Exercise
Scan the entries below for the string "potential" and copy every line where it turns up.

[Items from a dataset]
++++++++++
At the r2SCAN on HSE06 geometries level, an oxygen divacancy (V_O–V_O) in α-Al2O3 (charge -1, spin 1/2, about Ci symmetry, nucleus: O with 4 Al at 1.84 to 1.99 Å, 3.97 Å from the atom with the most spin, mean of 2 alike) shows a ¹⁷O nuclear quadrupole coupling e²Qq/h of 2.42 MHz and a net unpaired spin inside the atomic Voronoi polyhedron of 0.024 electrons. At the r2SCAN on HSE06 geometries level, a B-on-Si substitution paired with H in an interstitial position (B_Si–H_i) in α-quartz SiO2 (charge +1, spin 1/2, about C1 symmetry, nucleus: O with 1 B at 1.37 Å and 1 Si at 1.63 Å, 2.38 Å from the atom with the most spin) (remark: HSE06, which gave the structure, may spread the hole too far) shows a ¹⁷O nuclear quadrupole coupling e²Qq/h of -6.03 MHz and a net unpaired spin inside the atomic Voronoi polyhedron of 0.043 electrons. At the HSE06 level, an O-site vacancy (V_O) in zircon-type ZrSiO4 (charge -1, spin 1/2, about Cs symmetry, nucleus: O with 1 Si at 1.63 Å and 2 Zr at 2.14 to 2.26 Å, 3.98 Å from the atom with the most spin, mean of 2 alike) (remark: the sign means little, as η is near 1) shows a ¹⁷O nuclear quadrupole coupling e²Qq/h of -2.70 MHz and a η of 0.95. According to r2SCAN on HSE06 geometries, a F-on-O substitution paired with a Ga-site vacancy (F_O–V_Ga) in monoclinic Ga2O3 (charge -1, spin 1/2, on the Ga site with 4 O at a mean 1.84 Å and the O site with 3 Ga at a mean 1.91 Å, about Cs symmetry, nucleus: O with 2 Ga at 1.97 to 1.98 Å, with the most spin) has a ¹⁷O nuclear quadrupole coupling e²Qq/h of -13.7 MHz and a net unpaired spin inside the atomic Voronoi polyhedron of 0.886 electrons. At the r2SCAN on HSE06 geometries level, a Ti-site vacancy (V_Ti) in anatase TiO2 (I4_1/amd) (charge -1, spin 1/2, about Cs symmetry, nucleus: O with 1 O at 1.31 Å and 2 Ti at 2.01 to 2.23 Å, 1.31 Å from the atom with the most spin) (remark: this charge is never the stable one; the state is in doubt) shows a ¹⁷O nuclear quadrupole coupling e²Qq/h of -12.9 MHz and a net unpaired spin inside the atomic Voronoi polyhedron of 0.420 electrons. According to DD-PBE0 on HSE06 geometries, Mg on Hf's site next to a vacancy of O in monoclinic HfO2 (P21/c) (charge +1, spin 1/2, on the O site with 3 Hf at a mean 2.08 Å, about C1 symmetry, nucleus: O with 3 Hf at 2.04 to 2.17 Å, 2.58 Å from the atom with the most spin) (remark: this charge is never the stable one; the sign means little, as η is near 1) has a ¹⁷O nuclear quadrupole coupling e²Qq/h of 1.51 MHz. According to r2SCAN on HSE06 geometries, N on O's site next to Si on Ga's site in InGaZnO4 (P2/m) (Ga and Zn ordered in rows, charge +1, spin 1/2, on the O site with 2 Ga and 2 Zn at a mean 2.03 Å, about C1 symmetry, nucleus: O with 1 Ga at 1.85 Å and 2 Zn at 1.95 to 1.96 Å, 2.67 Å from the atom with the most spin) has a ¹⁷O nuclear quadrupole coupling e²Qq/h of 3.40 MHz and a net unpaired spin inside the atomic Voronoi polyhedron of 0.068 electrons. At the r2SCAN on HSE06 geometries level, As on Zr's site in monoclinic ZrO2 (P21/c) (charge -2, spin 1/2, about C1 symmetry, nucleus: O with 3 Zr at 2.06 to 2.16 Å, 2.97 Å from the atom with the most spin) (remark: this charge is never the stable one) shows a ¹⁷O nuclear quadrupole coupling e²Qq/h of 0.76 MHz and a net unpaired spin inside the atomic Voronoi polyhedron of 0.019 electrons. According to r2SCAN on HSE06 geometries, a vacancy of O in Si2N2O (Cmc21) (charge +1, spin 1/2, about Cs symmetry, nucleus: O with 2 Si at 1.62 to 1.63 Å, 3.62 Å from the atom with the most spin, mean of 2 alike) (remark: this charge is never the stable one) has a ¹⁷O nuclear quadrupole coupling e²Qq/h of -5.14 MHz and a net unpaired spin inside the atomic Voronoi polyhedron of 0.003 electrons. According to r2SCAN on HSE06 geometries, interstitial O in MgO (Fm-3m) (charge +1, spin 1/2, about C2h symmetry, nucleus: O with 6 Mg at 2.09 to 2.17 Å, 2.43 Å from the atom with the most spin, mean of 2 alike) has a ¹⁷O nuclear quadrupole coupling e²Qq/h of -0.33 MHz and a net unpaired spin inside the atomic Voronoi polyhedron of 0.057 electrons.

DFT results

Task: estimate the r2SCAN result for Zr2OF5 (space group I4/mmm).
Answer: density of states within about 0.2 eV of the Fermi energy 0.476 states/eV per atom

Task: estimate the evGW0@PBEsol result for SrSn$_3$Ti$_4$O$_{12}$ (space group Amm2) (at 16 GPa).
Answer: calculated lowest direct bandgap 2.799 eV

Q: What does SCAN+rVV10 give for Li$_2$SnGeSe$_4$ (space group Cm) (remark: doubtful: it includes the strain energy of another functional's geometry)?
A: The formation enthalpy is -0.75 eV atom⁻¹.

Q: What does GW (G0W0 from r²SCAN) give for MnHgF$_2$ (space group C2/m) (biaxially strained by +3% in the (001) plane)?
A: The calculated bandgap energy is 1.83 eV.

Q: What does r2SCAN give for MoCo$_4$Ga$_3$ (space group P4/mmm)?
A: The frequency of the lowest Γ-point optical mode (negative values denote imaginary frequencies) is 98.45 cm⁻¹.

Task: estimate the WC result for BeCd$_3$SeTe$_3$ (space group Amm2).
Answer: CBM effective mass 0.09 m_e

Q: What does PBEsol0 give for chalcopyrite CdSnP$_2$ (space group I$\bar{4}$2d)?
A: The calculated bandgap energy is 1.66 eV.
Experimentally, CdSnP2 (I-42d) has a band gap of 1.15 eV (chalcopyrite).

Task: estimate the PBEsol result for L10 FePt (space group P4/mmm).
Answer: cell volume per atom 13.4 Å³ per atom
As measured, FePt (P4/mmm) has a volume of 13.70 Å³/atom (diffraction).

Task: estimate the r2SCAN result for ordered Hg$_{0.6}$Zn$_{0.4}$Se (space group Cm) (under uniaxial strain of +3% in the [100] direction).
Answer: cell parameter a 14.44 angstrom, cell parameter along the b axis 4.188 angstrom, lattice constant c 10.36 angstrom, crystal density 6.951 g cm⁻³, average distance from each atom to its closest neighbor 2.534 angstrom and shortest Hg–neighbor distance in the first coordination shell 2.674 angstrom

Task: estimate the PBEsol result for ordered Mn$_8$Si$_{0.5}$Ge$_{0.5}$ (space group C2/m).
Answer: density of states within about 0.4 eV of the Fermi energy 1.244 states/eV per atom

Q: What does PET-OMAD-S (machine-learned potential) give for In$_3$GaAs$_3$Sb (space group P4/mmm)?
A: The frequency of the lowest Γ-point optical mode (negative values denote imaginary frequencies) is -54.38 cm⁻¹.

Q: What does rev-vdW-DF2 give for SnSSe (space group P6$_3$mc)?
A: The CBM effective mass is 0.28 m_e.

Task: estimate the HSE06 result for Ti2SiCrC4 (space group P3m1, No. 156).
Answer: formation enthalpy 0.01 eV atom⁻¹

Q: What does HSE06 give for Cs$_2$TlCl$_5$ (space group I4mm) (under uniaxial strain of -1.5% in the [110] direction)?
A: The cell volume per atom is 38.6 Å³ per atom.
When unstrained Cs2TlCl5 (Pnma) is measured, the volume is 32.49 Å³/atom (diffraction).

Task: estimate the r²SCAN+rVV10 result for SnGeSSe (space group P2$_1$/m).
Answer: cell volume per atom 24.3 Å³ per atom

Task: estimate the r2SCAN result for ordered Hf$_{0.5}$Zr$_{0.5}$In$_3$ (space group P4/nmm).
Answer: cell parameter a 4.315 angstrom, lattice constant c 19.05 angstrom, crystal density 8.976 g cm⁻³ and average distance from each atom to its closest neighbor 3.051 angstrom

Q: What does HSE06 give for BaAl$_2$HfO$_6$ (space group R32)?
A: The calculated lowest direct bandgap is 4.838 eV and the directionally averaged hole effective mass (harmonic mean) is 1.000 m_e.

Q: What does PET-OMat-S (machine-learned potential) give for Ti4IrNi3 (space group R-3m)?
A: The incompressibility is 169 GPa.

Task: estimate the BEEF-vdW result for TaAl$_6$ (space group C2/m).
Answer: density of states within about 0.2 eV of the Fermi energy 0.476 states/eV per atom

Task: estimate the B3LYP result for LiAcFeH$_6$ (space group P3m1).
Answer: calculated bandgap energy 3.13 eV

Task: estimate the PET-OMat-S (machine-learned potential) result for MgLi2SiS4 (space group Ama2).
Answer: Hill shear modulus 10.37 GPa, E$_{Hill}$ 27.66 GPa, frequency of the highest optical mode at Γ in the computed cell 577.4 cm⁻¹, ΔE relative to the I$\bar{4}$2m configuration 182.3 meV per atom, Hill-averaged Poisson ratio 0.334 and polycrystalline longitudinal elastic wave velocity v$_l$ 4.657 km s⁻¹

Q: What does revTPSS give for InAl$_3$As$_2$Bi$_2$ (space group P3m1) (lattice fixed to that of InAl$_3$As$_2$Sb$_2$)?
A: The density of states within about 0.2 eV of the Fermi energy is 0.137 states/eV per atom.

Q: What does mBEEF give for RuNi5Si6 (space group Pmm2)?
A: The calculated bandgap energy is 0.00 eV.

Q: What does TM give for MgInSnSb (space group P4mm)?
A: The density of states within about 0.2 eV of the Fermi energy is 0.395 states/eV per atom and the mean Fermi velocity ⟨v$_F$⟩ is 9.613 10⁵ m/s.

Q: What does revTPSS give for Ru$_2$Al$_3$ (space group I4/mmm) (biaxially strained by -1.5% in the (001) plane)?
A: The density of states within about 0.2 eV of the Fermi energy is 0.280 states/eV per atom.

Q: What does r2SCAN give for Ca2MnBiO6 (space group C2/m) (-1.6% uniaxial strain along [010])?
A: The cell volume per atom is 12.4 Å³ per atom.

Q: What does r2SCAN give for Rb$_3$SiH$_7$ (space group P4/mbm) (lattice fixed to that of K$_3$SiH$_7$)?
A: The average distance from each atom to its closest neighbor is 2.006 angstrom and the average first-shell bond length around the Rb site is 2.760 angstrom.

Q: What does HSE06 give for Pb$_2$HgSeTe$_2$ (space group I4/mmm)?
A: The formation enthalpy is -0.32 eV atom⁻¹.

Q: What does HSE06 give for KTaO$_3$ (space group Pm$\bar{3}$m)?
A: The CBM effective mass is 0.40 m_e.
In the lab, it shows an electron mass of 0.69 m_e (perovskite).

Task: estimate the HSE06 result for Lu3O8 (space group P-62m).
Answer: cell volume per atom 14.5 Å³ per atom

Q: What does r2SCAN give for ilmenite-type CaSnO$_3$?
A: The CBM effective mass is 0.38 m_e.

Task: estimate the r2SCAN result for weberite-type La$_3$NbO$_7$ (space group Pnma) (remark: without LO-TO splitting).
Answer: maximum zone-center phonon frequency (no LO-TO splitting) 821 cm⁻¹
++++++++++
Solution below
Q: What does PET-OMAD-S (machine-learned potential) give for In$_3$GaAs$_3$Sb (space group P4/mmm)?
Q: What does PET-OMat-S (machine-learned potential) give for Ti4IrNi3 (space group R-3m)?
Task: estimate the PET-OMat-S (machine-learned potential) result for MgLi2SiS4 (space group Ama2).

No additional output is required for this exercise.